What is being asked> Among these entries, how many lines have the string "Pnma" in them? Only the number is needed.

Extracted entries>
▽
Task: estimate the r2SCAN+rVV10 result for substitutional Cl on the Te site (Cl_Te) (next to 3 Sc) in strontium scandium telluride SrSc2Te4 (P21/m, no. 11) (site fraction 1/16) (remark: doubtful).
Answer: total spin magnetic moment of the cell 0.111 μ_B and highest spin magnetic moment among all atomic sites 0.028 μ_B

{"compound": "tetragonal Co-Pt compound Co2Pt3", "space_group": "I4/mmm", "system": "(110) surface plane, 7.6 Å film", "method": "HSE06", "remark": "doubtful: it includes the strain energy of another functional's geometry", "surface energy [J/m^2]": 1.9}
{"compound": "hexagonal Y3PdZn3Ge2 (yttrium palladium zinc germanide)", "space_group": "P-62m", "system": "(10-10) surface plane, 11.8 Å film", "method": "PBEsol", "surface energy [J/m^2]": 1.5}
{"compound": "rock-salt KBr", "space_group": "Fm-3m", "system": "(001) surface, 13.1 Å film", "method": "LDA", "remark": "doubtful: it includes the strain energy of another functional's geometry", "surface energy [J/m^2]": 0.2}
{"compound": "monoclinic ZrO2", "space_group": "P21/c", "system": "(110) surface, 10.9 Å film", "experimental value": "ZrO2 (monoclinic, P21/c): mean surface energy 2.9 J/m² (surface enthalpy, hydrated surface, averaged over facets, calorimetry on nanoparticles)", "method": "optPBE-vdW", "remark": "doubtful: it includes the strain energy of another functional's geometry", "surface energy [J/m^2]": 1.5}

{"compound": "BiZnFe11O19", "space_group": "P63mc", "system": "transition: Curie", "method": "r2SCAN+U fit to orders, Monte Carlo", "Curie temperature by the fit to orders [K]": 484}
{"compound": "KCrSe2", "space_group": "R-3m, #166", "method": "r2SCAN+rVV10 fit to orders, Monte Carlo", "Curie temperature by the fit to orders [K]": 110}
{"compound": "Cd6BeCoCr16S32", "space_group": "P3m1, #156", "system": "transition: Curie", "method": "r2SCAN fit to orders, Monte Carlo", "Curie temperature by the fit to orders [K]": 234}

YPt5Ga2 (Immm) by r2SCAN → minimum Pt–Ga interatomic distance 2.41 Å, minimum Y–Ga interatomic distance 3.17 Å
Sm4Si2O7Se3 (I4_1/amd) by r2SCAN → minimum Si–O interatomic distance 1.63 Å, minimum Sm–O interatomic distance 2.34 Å, minimum Sm–Se interatomic distance 2.93 Å
CoMnIO6 (P-31c) by r2SCAN+U → minimum I–O interatomic distance 1.89 Å, minimum Co–O interatomic distance 1.90 Å, minimum Mn–O interatomic distance 2.20 Å
Na3Ce2(CO3)4F (P6_3/mmc) by r2SCAN+U → minimum C–O interatomic distance 1.28 Å, minimum Na–O interatomic distance 2.36 Å, minimum Ce–F interatomic distance 2.38 Å
CsGdSiS4 (P2_12_12_1) by r2SCAN+rVV10 → minimum Si–S interatomic distance 2.10 Å, minimum Gd–S interatomic distance 2.79 Å, minimum Cs–S interatomic distance 3.42 Å
CuMgAuO4 (Imma) by r2SCAN → minimum Cu–O interatomic distance 1.83 Å, minimum Mg–O interatomic distance 1.94 Å, minimum Au–O interatomic distance 1.98 Å
Ba2MnZrS6 (P2_1/c) by r2SCAN → minimum Mn–S interatomic distance 2.38 Å, minimum Zr–S interatomic distance 2.54 Å, minimum Ba–S interatomic distance 3.15 Å
C10H22I2N10NiS2 (P-1) by r2SCAN+rVV10 → minimum N–H interatomic distance 1.02 Å, minimum C–H interatomic distance 1.08 Å, minimum C–N interatomic distance 1.29 Å, minimum C–S interatomic distance 1.76 Å, minimum Ni–N interatomic distance 2.05 Å, minimum H–I interatomic distance 2.69 Å
Mg5Au4Al (P4/mmm) by r2SCAN → minimum Mg–Au interatomic distance 2.77 Å, minimum Mg–Al interatomic distance 2.91 Å
Sr3Zn4In2 (C2/m) by r2SCAN → first-neighbor distance r(Zn–Zn) 2.71 Å, minimum Zn–In interatomic distance 2.77 Å, minimum Sr–Zn interatomic distance 3.20 Å
BaZn2(BO3)2 (P-1) by r2SCAN → minimum B–O interatomic distance 1.36 Å, minimum Zn–O interatomic distance 1.89 Å, minimum Ba–O interatomic distance 2.69 Å
MgRhAu (Cmcm) by r2SCAN → minimum Mg–Rh interatomic distance 2.67 Å, minimum Mg–Au interatomic distance 2.81 Å
Sr2Au3Ga6 (P-62m) by r2SCAN → first-neighbor distance r(Ga–Ga) 2.57 Å, minimum Au–Ga interatomic distance 2.59 Å, minimum Sr–Au interatomic distance 3.32 Å
Y2Ir2Ge (C2/c) by r2SCAN → minimum Ir–Ge interatomic distance 2.55 Å, minimum Y–Ir interatomic distance 2.90 Å
pašavaite (Pd3Pb2Te2) by r2SCAN → minimum Pd–Te interatomic distance 2.62 Å, minimum Pd–Pb interatomic distance 2.91 Å
C11H14ClN3O3S (P-1) by r2SCAN+rVV10 → minimum H–O interatomic distance 0.98 Å, minimum H–N interatomic distance 1.02 Å, minimum C–H interatomic distance 1.08 Å, minimum C–O interatomic distance 1.23 Å, minimum C–N interatomic distance 1.29 Å, first-neighbor distance r(C–C) 1.37 Å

{"formula": "C₂Hf₂N₃Nb₃", "sg": "Imm2, no. 44", "xc": "LAK", "DOS near EF (about ±0.2 eV) [states/eV per atom]": 0.397}
{"formula": "Mo2RhNiAl4", "sg": "R-3m", "case": "at 12 GPa", "xc": "PBE", "DOS near EF (about ±0.2 eV) [states/eV per atom]": 1.035}
{"formula": "N₂SbV₆", "sg": "P312, no. 149", "xc": "LDA", "DOS near EF (about ±0.2 eV) [states/eV per atom]": 0.837}
{"formula": "Sc", "sg": "R3̄m, no. 166", "case": "under biaxial strain of +2% in the (0001) plane", "xc": "LDA", "DOS near EF (about ±0.2 eV) [states/eV per atom]": 1.743, "mean Fermi velocity ⟨vF⟩ [10⁵ m/s]": 2.241, "strain energy per atom [meV per atom]": 6.750, "mean in-plane normal stress in the tension-positive convention [GPa]": 2.304}
{"formula": "CHf₂N₃Ti₂", "sg": "R3̄m, no. 166", "case": "at the lattice parameters of Hf₂Zr₂CN₃", "xc": "r²SCAN", "DOS near EF (about ±0.2 eV) [states/eV per atom]": 0.350}
{"formula": "ordered Sn₀.₃Ge₀.₆Si₀.₁", "sg": "R3m, no. 160", "xc": "LDA", "DOS near EF (about ±0.2 eV) [states/eV per atom]": 0.040}
{"formula": "VNiSi", "sg": "F-43m", "xc": "LAK", "DOS near EF (about ±0.2 eV) [states/eV per atom]": 1.042, "mean Fermi velocity ⟨vF⟩ [10⁵ m/s]": 1.626, "DOS spin polarization near EF [%]": 98.92, "maximum spin magnetic moment on a single atom [μB]": 0.953}
{"formula": "NbS₂Se₂Sn", "sg": "Cm, no. 8", "case": "under +1.8% shear between [010] and [100]", "xc": "r2SCAN+D3(BJ)", "DOS near EF (about ±0.2 eV) [states/eV per atom]": 0.412, "strain energy per atom [meV per atom]": 0.555, "shear stress [GPa]": 0.419}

Simulation summary

Task: estimate the GGA-PBEsol result for GaAl4As5 in I-4.
Answer: calculated VBM–CBM gap 1.35 eV

Task: estimate the DFT-LDA result for a neutral F interstitial in LiLa4CuO8 in Cmmm (28-atom cell).
Answer: net spin magnetic moment per cell 0.999 μB and largest on-site spin moment 0.144 μB

Q: What does r2SCAN meta-GGA give for the (100) surface of ScIn2N3 in Cmc21 (10.7 Å film)?
A: The mean nearest-neighbour (NN) spacing is 2.095 Å, the z_max − z_min of the slab's atomic positions is 8.762 Å and the closest atom–atom distance is 2.060 Å.

Task: estimate the GGA-PBE result for the (11-20) facet of In3PAsSb in P3m1 (film thickness 4.3 Å).
Answer: E_vac − E_CBM 3.40 eV

Q: What does HSE06@PBE give for the neutral Mg self-interstitial (Mg_i) in MgZn2S2Se in P3m1 (24 atoms per supercell)?
A: The calculated largest energy gap near the Fermi level is 1.020 eV and the calculated HOMO-LUMO gap is 0.892 eV.

Task: estimate the RPBE result for the (11-20) facet of ordered LiCl0.5I0.5 in R-3m (film thickness 10.0 Å).
Answer: E_vac − E_CBM 1.76 eV

Q: What does rSCAN give for the (100) facet of ordered Hf0.5Ti0.5Si in Pmn21 (film thickness 5.5 Å)?
A: The DOS near E_F (about ±0.2 eV) is 0.454 states/eV per atom.

Task: estimate the PET-MAD-S 1.6 (machine-learned potential) result for a sheet of HfZrNbTe6 in Cm (layer number N = 1) (remark: doubtful: it includes the strain energy of another functional's geometry).
Answer: ΔE_f -0.81 eV/atom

Simulation summary

formula & space group & functional & E$_f$ [eV per atom] & lab value \\
\hline
fluorite-type SrCl$_2$ & Fm$\bar{3}$m & rev-vdW-DF2 & -2.72 & formation enthalpy -828 kJ/mol (standard enthalpy, from Born-Haber cycle data) \\
Ag$_5$CsTe$_3$ & P4$_2$/mnm & B3LYP & -0.42 & - \\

| Compound | Space group | System | Theory | Remark | Result | experiment |
|---|---|---|---|---|---|---|
| ZrTi2O6 | Pbcn, No. 60 | - | DFT (r2SCAN) | - | volume 10.5 Å³/atom | - |
| NaNi3O6 | C2/m, No. 12 | - | r²SCAN+U | - | volume 11.5 Å³/atom | - |
| Zr8O2N | P-3m1, No. 164 | - | DFT (r2SCAN) | - | elongation of the equilibrium shape 1; flatness of the equilibrium shape 1.04; share of the equilibrium shape on its main form of face 40 %; mean surface energy of the equilibrium shape 1.55 J/m²; formation energy of a 5 nm particle -1.158 eV per atom; sphericity of the equilibrium shape 0.93 | - |
| NaSn6Ge24TcTe32 | Cm | - | r²SCAN+rVV10 | - | largest atomic moment 1.39 μB; magnetisation 0.00 T; lead of parallel spins over the best other order -3 meV per magnetic atom | - |
| Ni2IrPt2 | P2/m, No. 10 | - | DFT (r2SCAN) | - | formation energy -0.07 eV/atom | - |
| LiAcMo6Se6S2 | P1, No. 1 | - | a fit to the RPA's screening (on r²SCAN's bands) | - | inverse range of the screening 1.34 Å⁻¹ | - |
| Cs3WAsSe3 | Pnma | - | hybrid DFT (HSE06) | - | calculated least direct gap 2.15 eV; calculated band gap with spin-orbit coupling 2.12 eV | - |
| CrAlB4 | P6/mmm, No. 191 | - | DFT (r2SCAN) | - | volume 8.2 Å³/atom | - |
| Co6Sn2N | Fm-3m, No. 225 | - | DFT (r2SCAN) | - | formation energy 0.12 eV/atom | - |
| Ca3Ga2Hf2SiO12 | I41/acd, No. 142 | - | DFT (r2SCAN) | - | volume 12.3 Å³/atom | - |
| InBrCl2 | C2/c, No. 15 | - | r²SCAN+rVV10 | - | formation energy -1.30 eV/atom | - |
| Al5P3Te3 | Cc | (110) surface | DFT (r2SCAN) | may be polar | surface energy 0.62 J/m2 | - |
| (01-15)-oriented W2TeSe3 surface | R3m, No. 160 | - | DFT (r2SCAN) | may be polar | surface energy 0.55 J/m2 | - |
| (11-26)-oriented W12Te2Se11S11 surface | P31m, No. 157 | - | r²SCAN+D4 | may be polar | surface energy 1.23 J/m2 | - |
| (010)-oriented AlTe3 surface | Ibam, No. 72 | - | r²SCAN+D4 | perhaps lowered by a distortion | surface energy 0.14 J/m2 | - |
| Na15LiSi7O20(O2)2 | P1 | - | hybrid DFT (HSE06) | - | calculated band gap 5.11 eV | - |
| (110)-oriented HfIrAs surface | Pnma, No. 62 | - | DFT (r2SCAN) | - | work function 4.55 eV | - |
| Si(SO4)2 | P21/c | - | hybrid DFT (HSE06) | - | volume 10.8 Å³/atom | - |
| (112)-oriented Hf2Os4AlSb surface | P4/mmm, No. 123 | - | DFT (r2SCAN) | - | surface energy 2.39 J/m2 | - |
| Ca5TeS4 | R-3m, No. 166 | - | DFT (r2SCAN) | - | formation energy -2.32 eV/atom | - |
| SmZnAsO | R-3m, No. 166 | start: r²SCAN | G0W0 from r²SCAN | 4f levels left out | least direct gap by G0W0 from r2SCAN 1.91 eV; excess of the least direct gap over the band gap by G0W0 from r2SCAN 0.10 eV | SmZnAsO (P4/nmm): band gap = 1.9 eV (optical) |
| SbI | C2/m, No. 12 | - | r²SCAN+rVV10 | - | shear modulus 8 GPa; Young's modulus 20 GPa | - |
| Sr2SnSe3 | C2/m, No. 12 | - | hybrid DFT (HSE06) | - | calculated band gap 2.42 eV | - |
| Cs3CaH5 | Immm, No. 71 | - | r²SCAN+rVV10 | - | shear modulus 8 GPa; Young's modulus 21 GPa | - |
| TaVSiO7 | P213, No. 198 | - | hybrid DFT (HSE06) | - | calculated least direct gap 4.54 eV | - |
| TlNb3O8 | P21/m | - | DFT (r2SCAN) | - | density 5.28 g/cm³; energy above competing phases 6 meV/atom; cohesive energy 6.34 eV/atom | - |
| NbRe | Pm-3m, No. 221 | - | DFT (r2SCAN) | - | formation energy -0.36 eV/atom | - |
| Zn3BeO4 | P-43m, No. 215 | - | r²SCAN+rVV10 | - | calculated least direct gap 2.15 eV | - |
| Rh2InAs | P21/c, No. 14 | - | DFT (r2SCAN) | - | formation energy -0.54 eV/atom | - |
| NaCa3CeV3O13 | P-1, No. 2 | element: O | r²SCAN+U | - | energy of a vacancy of O in a face 3.54 eV | - |
| Mg15MnSe16 | Im-3m | - | DFT (r2SCAN) | the magnetic order is undecided | largest atomic moment 4.46 μB; magnetisation 0.09 T; lead of parallel spins over the best other order 0.0 meV per magnetic atom | - |
| Ti5O4 | I4/m, No. 87 | - | DFT (r2SCAN) | - | volume 10.4 Å³/atom | - |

Compound & Symmetry & System & Method & Computed band gap [eV] \\
\hline
Sn2GeSiO8 & Cmm2 & - & revTPSS & 1.7 \\
ordered HfSe0.75S1.25 & Cm & - & PBE0@PBE & 2.1 \\
portlandite CaH2O2 & - & - & GW (G₀W₀@LDA) & 7.0 \\
Ag1 Al5 Se8 & F-43m & - & HSE06@PBE & 1.4 \\
Hf1 Pt1 Se4 & P2/m & at 8 gigapascals & optB88-vdW & 0.0 \\
C5 Nb3 Si3 & Cm & - & DFT-PBEsol & 0.0 \\
kieserite-type MgH2SeO5 & C2/c & under uniaxial strain of -1.5% in the [010] direction & HSE06@PBE & 5.4 \\
B2 Fe1 Mo1 & Pmc21 & at the lattice parameters of CrFeB2 & DFT-PBE & 0.0 \\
△
Answer section> 2